The survey also found that 87 percent of employees working for companies with cause marketing programs feel a strong sense of loyalty.

An important advantage of a cause-marketing program is that it “differentiates your business, in a positive way, from other local jewelers and competitors and provides an edge that delivers other tangible benefits,” said Rocha. Those benefits include increased sales, increased visibility and standing in the community, increased customer and employee loyalty, and positive media coverage.

Rocha advised jewelers who want to develop a cause-marketing strategy to identify causes that fit their business; that are supported by their customers, community, and employees; and that involve employees in the planning and decision processes. “For maximum benefit, partner with both well-known local charities and high-profile national charities,” he advised. To check on which national charities are worthy of support, he suggested that jewelers go to, which rates them based on IRS information.
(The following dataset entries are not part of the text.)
DFT results

Co2Pd2Pt (space group Immm) / r2SCAN / net magnetization: 0.89 T / spin polarisation at the Fermi level: -62 %
Mg2Co12B7 (space group Pm) / r2SCAN / net magnetization: 0.21 T / spin polarisation at the Fermi level: -10 %
Sc3In (space group Pmmn) / r2SCAN / net magnetization: 0.24 T / spin polarisation at the Fermi level: 18 %; vs observed: Sc3In (P63/mmc): saturation moment per atom = 0.05 μB
Sc3FeAg (space group P21/m) / r2SCAN / net magnetization: 0.043 T / spin polarisation at the Fermi level: -44 %
LuTiGe (space group P4/nmm) / r2SCAN / net magnetization: 0.10 T / spin polarisation at the Fermi level: -33 %
Tl2BaNp3O12 (space group C2/m) / r²SCAN+U / net magnetization: 0.036 T
Ba3ScTi2O8 (space group P-3m1) / r²SCAN+U / net magnetization: 0.052 T / spin polarisation at the Fermi level: 99 %
Ni5RuPt6 (space group Immm) / r2SCAN / net magnetization: 0.58 T / spin polarisation at the Fermi level: -37 %
CoMn(PO4)2 (space group P1) / r²SCAN+U / net magnetization: 0.17 T
Ce4C2IBr4 (space group C2/m) / r²SCAN+rVV10 / net magnetization: 0.010 T / spin polarisation at the Fermi level: 27 %
Ca2MgSbO6 (space group P21/c) / r2SCAN / net magnetization: 0.097 T / spin polarisation at the Fermi level: -100 %
CoCr4Te8 (space group P-3m1) / r2SCAN / net magnetization: 0.41 T / spin polarisation at the Fermi level: 46 %
Y3WC3 (space group Cmcm) / r2SCAN / net magnetization: 0.048 T / spin polarisation at the Fermi level: 18 %
CaSc2Mg (space group P4mm) / r2SCAN / net magnetization: 0.13 T / spin polarisation at the Fermi level: -19 %
K3AcPu2O9 (space group P3m1) / r2SCAN / net magnetization: 0.091 T
Sc3ZrSn2 (space group Cmmm) / r2SCAN / net magnetization: 0.19 T / spin polarisation at the Fermi level: 24 %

Tactical approaches to cause marketing, said Rocha, include market promotions, licensing/charity product promotions (which foster awareness and donations), and transaction promotions. Examples of market promotions include displaying a canister or charity signage or having store employees wear charity lapel pins. Licensing/charity product promotions include selling a charity’s or your own products with the charity’s name, image, or logo. Transaction promotions include encouraging purchases with a promised donation to a charity of a percentage of a sale or profits.

Opportunities for community involvement and cause marketing are abundant, Rocha said. They include, but aren’t limited to, donating merchandise to local fund raisers, sponsoring an event, sponsoring a Little League team, advertising on a local charity’s Web site, and volunteering the store (both the jeweler and staff) for local events such as charity auctions or walks.

“Cause marketing open doors to increased sales,” said Rocha. “It can build strong customer relationships and employee dedication and forge lasting community relationships. Most important, cause marketing helps make the world, and your store, a better place to be.”